■ Goal of the exercise ■
How many lines in the material below include the word "polarized"? Give only the number.

■ Data to process ■
▶

Relaxed structures: Hf3Nb2Mo3C4

In Hf3Nb2Mo3C4, one Mo atom in 12 (site 2 of 3) was replaced by Fe, W or Re. All runs used one cell of 48 atoms, in which the atoms and the lattice relaxed.

Fe substituting for Mo (site 2 of 3) in Hf3Nb2Mo3C4 (P3m1), 1 in 12, spin-polarized, relaxed in r2SCAN:
{"group": "P3m1", "cell": {"a": 6.266, "c": 19.909}, "sites": [["C", "1b", "1/3", "2/3", 0.0612], ["C", "1b", "1/3", "2/3", 0.4442], ["C", "1c", "2/3", "1/3", 0.5721], ["C", "1c", "2/3", "1/3", 0.9339], ["C", "3d", 0.1634, 0.3269, 0.5704], ["C", "3d", 0.1669, 0.3337, 0.9338], ["C", "3d", 0.333, 0.1665, 0.0609], ["C", "3d", 0.336, 0.168, 0.4435], ["Fe", "1a", 0, 0, 0.5022], ["Hf", "1b", "1/3", "2/3", 0.8689], ["Hf", "1c", "2/3", "1/3", 0.1238], ["Hf", "1c", "2/3", "1/3", 0.3773], ["Hf", "3d", 0.1657, 0.3314, 0.3787], ["Hf", "3d", 0.1666, 0.3332, 0.1243], ["Hf", "3d", 0.3334, 0.1667, 0.8694], ["Mo", "1a", 0, 0, 0.9973], ["Mo", "1b", "1/3", "2/3", 0.6215], ["Mo", "3d", 0.0004, 0.5002, 0.5058], ["Mo", "3d", 0.0007, 0.5004, 0.9972], ["Mo", "3d", 0.3315, 0.1658, 0.6213], ["Nb", "1a", 0, 0, 0.2526], ["Nb", "1a", 0, 0, 0.7436], ["Nb", "3d", 0.501, 0.0021, 0.7429], ["Nb", "3d", 0.5053, 0.0106, 0.2523]]}

Fe substituting for Mo (site 2 of 3) in Hf3Nb2Mo3C4 (P3m1), 1 in 12, spin-polarized, relaxed in PBEsol:
{"group": "P3m1", "cell": {"a": 6.209, "c": 19.722}, "sites": [["C", "1b", "1/3", "2/3", 0.061], ["C", "1b", "1/3", "2/3", 0.4445], ["C", "1c", "2/3", "1/3", 0.5728], ["C", "1c", "2/3", "1/3", 0.9335], ["C", "3d", 0.1613, 0.3225, 0.5694], ["C", "3d", 0.1668, 0.3335, 0.9334], ["C", "3d", 0.3292, 0.1646, 0.4455], ["C", "3d", 0.3332, 0.1666, 0.0609], ["Fe", "1a", 0, 0, 0.498], ["Hf", "1b", "1/3", "2/3", 0.8681], ["Hf", "1c", "2/3", "1/3", 0.1246], ["Hf", "1c", "2/3", "1/3", 0.3786], ["Hf", "3d", 0.1662, 0.3323, 0.3785], ["Hf", "3d", 0.1667, 0.3333, 0.1249], ["Hf", "3d", 0.3335, 0.1668, 0.8684], ["Mo", "1a", 0, 0, 0.997], ["Mo", "1b", "1/3", "2/3", 0.6206], ["Mo", "3d", 0.0003, 0.5001, 0.997], ["Mo", "3d", 0.3286, 0.1643, 0.6229], ["Mo", "3d", 0.5, 0.0001, 0.5064], ["Nb", "1a", 0, 0, 0.2528], ["Nb", "1a", 0, 0, 0.7437], ["Nb", "3d", 0.5007, 0.0013, 0.7416], ["Nb", "3d", 0.5029, 0.0059, 0.2527]]}

W substituting for Mo (site 2 of 3) in Hf3Nb2Mo3C4 (P3m1), 1 in 12, relaxed in r2SCAN:
{"group": "P3m1", "cell": {"a": 6.262, "c": 19.963}, "sites": [["C", "1b", "1/3", "2/3", 0.0609], ["C", "1b", "1/3", "2/3", 0.4424], ["C", "1c", "2/3", "1/3", 0.5717], ["C", "1c", "2/3", "1/3", 0.9341], ["C", "3d", 0.1652, 0.3304, 0.5721], ["C", "3d", 0.1668, 0.3335, 0.9339], ["C", "3d", 0.3297, 0.1648, 0.4443], ["C", "3d", 0.3331, 0.1665, 0.0607], ["Hf", "1b", "1/3", "2/3", 0.8693], ["Hf", "1c", "2/3", "1/3", 0.1237], ["Hf", "1c", "2/3", "1/3", 0.3783], ["Hf", "3d", 0.1667, 0.3333, 0.124], ["Hf", "3d", 0.1667, 0.3334, 0.3753], ["Hf", "3d", 0.3334, 0.1667, 0.8695], ["Mo", "1a", 0, 0, 0.9972], ["Mo", "1b", "1/3", "2/3", 0.6215], ["Mo", "3d", 0.0008, 0.5004, 0.9971], ["Mo", "3d", 0.0074, 0.5037, 0.5056], ["Mo", "3d", 0.3347, 0.1674, 0.6221], ["Nb", "1a", 0, 0, 0.2509], ["Nb", "1a", 0, 0, 0.7436], ["Nb", "3d", 0.5005, 0.0009, 0.744], ["Nb", "3d", 0.5032, 0.0065, 0.2519], ["W", "1a", 0, 0, 0.5047]]}

W substituting for Mo (site 2 of 3) in Hf3Nb2Mo3C4 (P3m1), 1 in 12, relaxed in PBEsol:
{"group": "P3m1", "cell": {"a": 6.21, "c": 19.807}, "sites": [["C", "1b", "1/3", "2/3", 0.0606], ["C", "1b", "1/3", "2/3", 0.4429], ["C", "1c", "2/3", "1/3", 0.5721], ["C", "1c", "2/3", "1/3", 0.9338], ["C", "3d", 0.1655, 0.331, 0.5721], ["C", "3d", 0.1667, 0.3334, 0.9337], ["C", "3d", 0.331, 0.1655, 0.4439], ["C", "3d", 0.3332, 0.1666, 0.0605], ["Hf", "1b", "1/3", "2/3", 0.8687], ["Hf", "1c", "2/3", "1/3", 0.1242], ["Hf", "1c", "2/3", "1/3", 0.3775], ["Hf", "3d", 0.1667, 0.3334, 0.1243], ["Hf", "3d", 0.1667, 0.3335, 0.3758], ["Hf", "3d", 0.3334, 0.1667, 0.8688], ["Mo", "1a", 0, 0, 0.997], ["Mo", "1b", "1/3", "2/3", 0.6227], ["Mo", "3d", 0.0004, 0.5002, 0.997], ["Mo", "3d", 0.0033, 0.5017, 0.5054], ["Mo", "3d", 0.3344, 0.1672, 0.6239], ["Nb", "1a", 0, 0, 0.2508], ["Nb", "1a", 0, 0, 0.7433], ["Nb", "3d", 0.5005, 0.0009, 0.7434], ["Nb", "3d", 0.5013, 0.0025, 0.2515], ["W", "1a", 0, 0, 0.5053]]}

Re substituting for Mo (site 2 of 3) in Hf3Nb2Mo3C4 (P3m1), 1 in 12, relaxed in r2SCAN:
{"group": "P3m1", "cell": {"a": 6.276, "c": 19.904}, "sites": [["C", "1b", "1/3", "2/3", 0.0599], ["C", "1b", "1/3", "2/3", 0.4467], ["C", "1c", "2/3", "1/3", 0.5774], ["C", "1c", "2/3", "1/3", 0.9331], ["C", "3d", 0.1614, 0.3229, 0.5715], ["C", "3d", 0.1667, 0.3334, 0.9332], ["C", "3d", 0.3344, 0.1672, 0.0603], ["C", "3d", 0.3356, 0.1678, 0.4427], ["Hf", "1b", "1/3", "2/3", 0.8682], ["Hf", "1c", "2/3", "1/3", 0.1241], ["Hf", "1c", "2/3", "1/3", 0.3711], ["Hf", "3d", 0.1667, 0.3335, 0.1231], ["Hf", "3d", 0.1676, 0.3351, 0.3796], ["Hf", "3d", 0.3333, 0.1667, 0.8688], ["Mo", "1a", 0, 0, 0.9967], ["Mo", "1b", "1/3", "2/3", 0.6106], ["Mo", "3d", 0.3313, 0.1657, 0.628], ["Mo", "3d", 0.5007, 0.0013, 0.9967], ["Mo", "3d", 0.5145, 0.029, 0.5043], ["Nb", "1a", 0, 0, 0.2524], ["Nb", "1a", 0, 0, 0.7443], ["Nb", "3d", 0.0265, 0.5132, 0.2515], ["Nb", "3d", 0.5021, 0.0041, 0.7425], ["Re", "1a", 0, 0, 0.509]]}

Re substituting for Mo (site 2 of 3) in Hf3Nb2Mo3C4 (P3m1), 1 in 12, relaxed in PBEsol:
{"group": "P3m1", "cell": {"a": 6.214, "c": 19.757}, "sites": [["C", "1b", "1/3", "2/3", 0.0601], ["C", "1b", "1/3", "2/3", 0.4466], ["C", "1c", "2/3", "1/3", 0.5765], ["C", "1c", "2/3", "1/3", 0.9331], ["C", "3d", 0.1619, 0.3238, 0.5716], ["C", "3d", 0.1668, 0.3335, 0.933], ["C", "3d", 0.3333, "1/6", 0.443], ["C", "3d", 0.3335, 0.1668, 0.0602], ["Hf", "1b", "1/3", "2/3", 0.8675], ["Hf", "1c", "2/3", "1/3", 0.1241], ["Hf", "1c", "2/3", "1/3", 0.3746], ["Hf", "3d", 0.1666, 0.3333, 0.124], ["Hf", "3d", 0.1677, 0.3353, 0.3783], ["Hf", "3d", 0.3337, 0.1668, 0.8682], ["Mo", "1a", 0, 0, 0.9966], ["Mo", "1b", "1/3", "2/3", 0.6154], ["Mo", "3d", 0.0001, 0.5, 0.9965], ["Mo", "3d", 0.3312, 0.1656, 0.6279], ["Mo", "3d", 0.5094, 0.0188, 0.5053], ["Nb", "1a", 0, 0, 0.2523], ["Nb", "1a", 0, 0, 0.7446], ["Nb", "3d", 0.0076, 0.5038, 0.2512], ["Nb", "3d", 0.5012, 0.0024, 0.7418], ["Re", "1a", 0, 0, 0.5052]]}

◀

■ Problem solution ■
2